Anti-Semitism & National Socialism. By Moishe Postone, Chronos Publications.

It may seem odd that the release of an essay on the historical material causes of Nazi anti-Semitism could be timely; but this re-issue of Moishe Postone’s 1986 essay certainly is.

Postone’s effort is to locate the material causes of Nazi anti-Semitism neither in simple irrationalism or racism, nor in functionalist terms of fascism as the ally of big capital. Instead he locates the cause through Marx’s theory of commodity fetishism: that relations between people appears as relations between things.

While the commodity hides real social relations, it also carries its own inherent contradiction between use-value and exchange-value.

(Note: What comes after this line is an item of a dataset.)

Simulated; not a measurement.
{"material": "amorphous Al₀.₆Hf₀.₄O₁.₂₄N₀.₃₁ on GaN", "family": "amorphous insulators on GaN and silicon carbide", "design": {"channel": "GaN", "host": "Al", "guest": "Hf", "share": 0.4, "nitrogen": 0.2}, "what": "one periodic stack of amorphous Al₀.₆Hf₀.₄O₁.₂₄N₀.₃₁ and GaN(0001), with two interfaces", "formula": "Al28Ga120Hf19H18N136O65", "method": "Quenched from the melt with the learned potential PET-MAD, and partly relaxed in r²SCAN with the channel's inner planes held. The barriers use this stack's line-up, HSE06 edges for the channel, and dielectric-dependent PBE0 edges for the vibrating glass. The channel is two mirrored halves, whose backs are capped with hydrogen and face each other across a gap.", "check_against_measurements": {"summary": "Barriers for holes were compared with 18 photoemission values from three groups, mostly of simple oxides on GaN. A change of insulator within one group's values was 0.63 eV off, against 1.03 eV for predicting no change, but among the metal oxides alone it was hardly better than predicting no change. Barriers for electrons failed the same check (1.6 eV off, no better than no change), and oxynitrides, the interface's own dipole and the other properties are unchecked.", "properties": {"barrier for holes": {"bar": "missed, with an error in a change of 0.63 eV, where 0.5 was allowed and predicting no change gives 1.03", "least_change_taken_as_resolved": "0.65 eV"}}, "failed": {"barrier for electrons": "an error in a change of 1.63 eV, against a bar of 0.50 and 1.60 for predicting no change"}}, "known_limit": "Against 12 measured cases on GaN and SiC, ten of this method's conduction edges were within about 0.8 eV, as often high as low. MgO's was about 3 eV too low, and that of an oxide of Al and Ti 1.5 eV too high. So a change in the barrier for electrons between insulators was no better than predicting none.", "caveats": ["By our own rule, a cell is partly crystallised if its cations' strongest Bragg peak is over half a perfect crystal's. Glassy ones have 0.15 to 0.4 of it, and some lie between.", "The hybrid's gaps of these glasses can miss those of real films by about 2 eV either way. Silica's is 9.9 eV against a measured 8.9 (Afanas'ev and Stesmans, 2000), and MgO's barriers on GaN are 2.3 eV for holes and 0.1 for electrons, against a measured 1.2 and 2.8 (Supardan and colleagues, 2019)."], "against_photoemission": "This very pair wasn't compared. In the check's Al₂O₃ on GaN, the insulator's conduction edge over the channel's valence edge is 0.13 eV above the median of 3 series of measurements (whose values span 0.8 eV), and the barrier for holes is within 0.1 eV of the median of 2 series of measurements (whose values span 0.8 eV). In the check's Al₀.₆₄Ti₀.₃₆O₁.₆₈ on GaN, the insulator's conduction edge over the channel's valence edge is 1.55 eV above one group's measured value, and the barrier for holes is 0.66 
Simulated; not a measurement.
{"formula": "C4H8Cl2GeO2", "space_group": "C2/c", "property": "band gap under pressure", "method": {"name": "r²SCAN+rVV10, from cells of slightly less and more volume with the shape and atoms relaxed, at 0 K", "program": "dft", "known_error": "In our tests of r²SCAN on nine mostly stiff crystals without moments, the gap's dE/d ln V was on average 1.0 eV from the measured one and its dE/dP 7 meV per GPa, though a soft crystal's error per GPa can be many times that."}, "notes": ["Its molecules, chains or layers are only weakly bound to one another, so the modulus, and any slope per GPa, is rough.", "The remaining notes are on the crystal's structure and ground state.", "The gap in r²SCAN+rVV10 is typically 20 to 30% too narrow, by our tests."], "caution": "Some of these results are doubtful; see the notes after them.", "structure": {"cell": {"a": 7.521, "b": 11.63, "c": 8.576, "beta": 96.42}, "sites": [["Ge", "4e", 0, 0.0234, 0.25], ["H", "8f", 0.1211, 0.3599, 0.9066], ["H", "8f", 0.1205, 0.4313, 0.4075], ["H", "8f", 0.1636, 0.2899, 0.7294], ["H", "8f", 0.1636, 0.3603, 0.2314], ["C", "8f", 0.0984, 0.3631, 0.7784], ["C", "8f", 0.0984, 0.434, 0.2791], ["O", "8f", 0.1817, 0.4645, 0.7239], ["Cl", "8f", 0.0173, 0.1592, 0.4465]], "relaxed_in": "r²SCAN+rVV10", "starting_structure": "a measured one from the Crystallography Open Database"}, "values": {"gap_slope_with_pressure_meV_per_GPa": -102, "gap_slope_with_log_volume_eV": 1.43, "least_direct_gap_slope_with_log_volume_eV": 1.64, "hydrostatic_bulk_modulus_GPa": 14.0}, "ground_state": {"method": "r²SCAN+rVV10", "program": "dft", "energy_above_hull_meV_per_atom": 179, "band_gap_eV": 4.38, "magnetic_order": "none"}, "notes_on_the_results": {"notes": ["With 2% less and more volume (steps of 0.02 in ln V), and the shape and atoms relaxed, the pressure changes by +0.30 and −0.26 GPa, which is a bulk modulus of 14.0 GPa. Each 1% of volume changes a by 0.14%, b by 0.34% and c by 0.52%, and the angles too.", "The r²SCAN+rVV10 gap changes by −31 meV when squeezed and by +26 meV when stretched, so dE/d ln V is 1.43 eV and dE/dP is −101.7 meV per GPa.", "The least direct gap changes by −35 meV when squeezed and by +31 meV when stretched, so its dE/d ln V is 1.64 eV and its dE/dP is −116.8 meV per GPa.", "Its elastic constants didn't settle whether the structure is mechanically stable, and these results are for it with its symmetry kept."]}, "run_times": {"this_property": ["r²SCAN+rVV10 relaxation in a fixed cell, 9 runs (34 atoms, 135 k-points): from 15 s (1 step) to 39 s (6 steps) on 16 vCPUs (AMD EPYC), summing to 4.4 min.", "r²SCAN+rVV10 single point with band energies, 3 runs (34 atoms, 24 k-points, bands at 61 k-points): 11 to 12 s each on 16 vCPUs (AMD EPYC), summing to 35 s.", "Together these used 79 vCPU-minutes."]}}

That is the physical objects of capitalism are also accompanied by an abstract monetary content. Postone postulates that the core of Nazi thinking lay in a Romantic favouring of the physical object over the abstracted monetary content, i.e. favouring use-value and physicality over exchange-value and ideas. This approach is flawed in as much as it still sees the concrete commodity in place of the social relationship that lies behind it, i.e. it continues to accept the basis of capitalism whilst rejecting only a part of it, the money side.

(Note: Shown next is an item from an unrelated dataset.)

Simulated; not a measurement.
{"formula": "ZnGaON", "space_group": "Pmc2_1", "property": "refractive index and optical absorption", "method": {"name": "r²SCAN by independent particles, moved to HSE06's gap, without excitons, local fields, phonons or spin–orbit coupling", "program": "dft", "known_error": "In our tests on 54 crystals with direct gaps over 1.2 eV, it missed the refractive index measured below the gap by 3% on average, while Abbe numbers were about a quarter too high, and absorption near the edge was often only half the measured."}, "notes": ["The onsets share the error of HSE06's gap. In our tests on 150 semiconductors to which it gave 1 to 4 eV, HSE06 missed the measured gap by 0.3 eV on average, and was up to about 1 eV too narrow in ionic ones.", "The remaining notes are on the crystal's structure and ground state.", "The gap of an oxide of Zn, Cd, In or tetravalent Sn in r²SCAN is often half the real one."], "values": {"refractive_index_at_long_wavelengths": 2.1, "electronic_permittivity": 4.43, "refractive_index_at_589_nm": 2.2, "refractive_index_at_589_nm_by_polarisation": {"along a": 2.17, "along b": 2.2, "along c": 2.22}, "birefringence_at_long_wavelengths": 0.028, "birefringence_at_589_nm": 0.053, "abbe_number": null, "onset_of_direct_absorption_at_1_per_μm_eV": 2.71, "onset_above_band_gap_eV": 0.05, "onset_of_direct_absorption_at_10_per_μm_eV": 3.57, "direct_absorption_at_589_nm_per_μm": 0, "efficiency_of_an_ideal_solar_cell_0.5_μm_thick_by_direct_absorption_percent": 8.5}, "structure": {"cell": {"a": 3.203, "b": 5.593, "c": 5.199}, "sites": [["Zn", "2a", 0, 0.1532, 0], ["Ga", "2b", 0.5, 0.329, 0.4868], ["O", "2b", 0.5, 0.3481, 0.8582], ["N", "2a", 0, 0.1821, 0.3791]], "relaxed_in": "r²SCAN", "starting_structure": "a calculated one from the Open Quantum Materials Database"}, "ground_state": {"method": "r²SCAN", "program": "dft", "energy_above_hull_meV_per_atom": 42, "magnetic_order": "none"}, "notes_on_the_results": {"notes": ["Every transition is moved up by 1.00 eV, which makes the least direct gap 2.67 eV, as in HSE06. That is also its band gap.", "The transition across r²SCAN's least direct gap, at Γ, is allowed: its Kane energy 2|p|²/m is 2.53 eV, as a mean over polarisations (0.00 along a, 7.6 along b and 0.00 along c). Another strong transition lies only 0.07 eV higher, and isn't counted.", "Some polarisation reaches 1 per μm at 2.67 eV, and at 2.95 eV all of them do, a spread of 0.28 eV. By axis, it is first reached at 2.95 eV along a, 2.67 eV along b and 2.73 eV along c.", "Up to 10 eV, the mean ε₂, smoothed, has a peak of 5.2 at 8.2 eV.", "The mean index rises by 0.1059 from 656 to 486 nm, for an Abbe number of 11.3, which doesn't count, since the crystal absorbs at or near those wavelengths.", "Sunlight (AM1.5G) offers 4.3 mA/cm² above the band gap of 2.67 eV, of which a film 500 nm thick on a mirror, with no reflection at its front, absorbs 3.9. With only the radiative loss of a perfect absorber with that gap, a film's efficiency would be 8.5%.", "The remaining notes are on the crystal's structure and ground state.", "The crystal lies 42 meV per atom above another structure of this formula, one from our own calculations in space group P3m1."]}, "run_times": {"this_property": ["HSE06 single point with band energies (8 atoms, 108 k-points, bands at 4 k-points): 12 s on 16 vCPUs (AMD EPYC).", "r²SCAN single point with independent-particle optics, 2 runs (8 atoms, 168 k-points): 14 s (1 k-point for the optics, 12 empty bands) and 2.9 min (23 empty bands) on 4 vCPUs (AMD EPYC).", "Together these used 16 vCPU-minutes."]}}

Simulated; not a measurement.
{"formula": "MgMoO4", "space_group": "Cmcm", "property": "band gap", "method": {"name": "HSE06, without phonons or spin–orbit coupling, but for the values that name the coupling", "program": "dft"}, "notes": ["Coordinates of k are in the reciprocal axes of the conventional cell."], "caution": "The crystal's structure or ground state is in some doubt; see the notes after the results.", "values": {"band_gap_eV": 5.43, "gap_type": "indirect", "valence_top_at": "zone-boundary point k = (0, 1, 0)", "conduction_bottom_at": "Γ", "least_direct_gap_eV": 5.48, "least_direct_gap_at": "zone-boundary point k = (0, 1, 0)", "band_gap_with_spin_orbit_eV": 5.43}, "measured": ["Measured on MgMoO4 (C2/m): band gap 4.97 eV (single crystal, optical absorption edge).", "Measured on MgMoO4 (C2/m): optical gap 4.97 eV (the energy at which the edge's Urbach tails converge, from 100 to 500 K, by optical absorption, on a single crystal)."], "structure": {"cell": {"a": 5.738, "b": 8.616, "c": 6.351}, "sites": [["Mg", "4a", 0, 0, 0], ["Mo", "4c", 0, 0.3562, 0.25], ["O", "8f", 0, 0.2376, 0.0296], ["O", "8g", 0.2421, 0.9763, 0.25]], "relaxed_in": "r²SCAN", "starting_structure": "a calculated one from the Open Quantum Materials Database"}, "ground_state": {"method": "r²SCAN", "program": "dft", "energy_above_hull_meV_per_atom": 8, "band_gap_eV": 4.33, "magnetic_order": "none"}, "notes_on_the_results": {"notes": ["Spin–orbit coupling doesn't change the gap in r²SCAN on this structure, and so is taken not to change HSE06's.", "The remaining notes are on the crystal's structure and ground state.", "The crystal lies 8 meV per atom above another structure of this formula, a measured one (COD 2300504) in space group C2/m."], "on_the_method": {"known_error": "In our tests on 35 oxides of early transition metals to which it gave over 4 eV, HSE06's gap was always wider than the measured one, mostly an edge of absorption, by 1.0 eV on average."}}, "run_times": {"this_property": ["HSE06 single point with band energies (12 atoms, 45 k-points, bands at 6 k-points): 11 s on 16 vCPUs (AMD EPYC).", "r²SCAN+SOC single point with band energies (12 atoms, 60 k-points, with a search for the band edges over many further k-points): 10 s on 16 vCPUs (AMD EPYC).", "Together these used 5.6 vCPU-minutes.", "Of these, the runs added for a study of the band edges with spin–orbit coupling (methods run: r²SCAN+SOC) used 2.7 vCPU-minutes.", "A calculation may also rest on runs that weren't added for it."]}}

Postone contends that this can account for the fact that despite their anti-Modern tendencies, the Nazis could still favour and employ advanced technology, most horrifically in the attempted industrial destruction of a group of people. Having found the Jews as a convenient focal point for their anxieties regarding the abstraction of commodities under capitalism (Jews being themselves world-wide and seemingly apart from the communities in which they live). Thus, the Holocaust comes to be figured as an attempt to render the abstract Jew physical, firstly by slave labour, and then the stripping of their material worldly possessions, before the final annihilation of their “abstract” content through the industrial gas chambers.

This pamphlet is timely in that it relates Nazi ideology both to capitalism, and to a wider form of seeming anti-capitalism (such as the British Labour movement) which has historically counterposed industrial capital to finance capital. Indeed, this process is going on today in terms of the street anti-capitalist movement, with its opposition to the WTO and the World Bank, counterposing globalisation to a concrete localised (possibly national) capitalism.

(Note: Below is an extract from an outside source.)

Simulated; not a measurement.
{"formula": "Ac2MgNpS6", "space_group": "P2_1/c", "property": "magnetic ground state among collinear orders", "method": {"name": "r²SCAN+rVV10", "program": "dft", "known_error": "On compounds of Ce, Yb and the actinides in our tests, it told rightly whether a magnet has a net moment or is an antiferromagnet in 29 of 41, and gave moments to 30 of 43 that have no magnetic order."}, "notes": ["The moments are spins alone, and a site's is that within a sphere whose radius is about 0.4 of its atom's shortest bond.", "The values with spin–orbit coupling rest on a further run, with no atom moved and the spins started along c. All the others leave it out. A small change in an actinide's spin doesn't show that the coupling matters little.", "A partly filled 5f shell has several states in r²SCAN, and a calculation can end in one that is up to 0.1 eV per atom above the lowest, with another gap and another ranking of the magnetic orders.", "The moments on neptunium are the spins alone, without the orbital moment, which opposes the spin and is usually as large or larger. The real moments on neptunium, and their order, may be quite different, or they may vanish.", "r²SCAN puts the filled 5f levels of neptunium too high and the empty ones too low, so the real gap may be much wider than r²SCAN's.", "With spin–orbit coupling a gap in r²SCAN+rVV10 is usually too narrow, so it needn't be nearer the real one than the gap without."], "caution": "Some of these results are doubtful; see the notes after them.", "structure": {"cell": {"a": 6.796, "b": 7.411, "c": 11.899, "beta": 123.79}, "sites": [["Mg", "2a", 0, 0, 0], ["Ac", "4e", 0.2191, 0.0866, 0.7485], ["Np", "2d", 0.5, 0, 0.5], ["S", "4e", 0.1258, 0.1933, 0.4448], ["S", "4e", 0.2575, 0.6891, 0.4453], ["S", "4e", 0.3538, 0.03, 0.2431]], "relaxed_in": "r²SCAN+rVV10", "starting_structure": "a calculated one from the Alexandria database"}, "values": {"magnetic_order": "ferromagnetic", "kind_of_order_is_decided_in_this_method": true, "net_moment_μB_per_formula_unit": 3.0, "magnetisation_T": 0.14, "site_moments_μB": {"Np": 2.9}, "with_spin_orbit": {"sizes_of_spin_moments_μB": {"Np": 2.74}, "net_spin_moment_μB_per_formula_unit": 2.87}, "without_it_on_the_same_k_points": {"sizes_of_spin_moments_μB": {"Np": 2.9}, "net_spin_moment_μB_per_formula_unit": 3.0}, "list_of_orders": [{"order": "parallel spins", "energy_meV_per_magnetic_atom": 0}, {"order": "spins opposed in all of the Np–Np pairs at 6.80 Å, all at 7.01 Å and none at 7.41 Å", "energy_meV_per_magnetic_atom": 0.5}, {"order": "spins opposed in none of the Np–Np pairs at 6.80 Å, half at 7.01 Å and none at 7.41 Å", "energy_meV_per_magnetic_atom": 0.6}, {"order": "spins opposed in all of the Np–Np pairs at 6.80 Å, half at 7.01 Å and none at 7.41 Å", "energy_meV_per_magnetic_atom": 0.6}]}, "ground_state": {"method": "r²SCAN+rVV10", "program": "dft", "energy_above_hull_meV_per_atom": 52}, "notes_on_the_results": {"notes": ["By their coarse meshes of k-points, the list's energies can be several meV off.", "The lowest orders that were compared lie within 1 meV per magnetic atom of each other, so in this method the crystal would order only below about 10 K, if at all, unless other pairs of spins couple more strongly.", "This is the lowest state found from nine collinear starts. The list's distances and energies, per Np, are from rougher runs with fewer k-points, on the structure relaxed from parallel spins. With the full k-points, and relaxed only where that promised a gain, the best other state lies 0.6 meV per Np higher. The list leaves out further states, from +0.7 up."]}}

Whilst Jews are no longer functioning as a convenient focus for this fetish, this breed of thought remains damaging and potentially dangerous. This pamphlet demonstrates the imperative for getting across a clear understanding of what capitalism is, and using that as a means to combat it, rather than attacking surfaces.

Although written in difficult and academic language, Postone has managed to get a very powerful argument across in this remarkable short essay.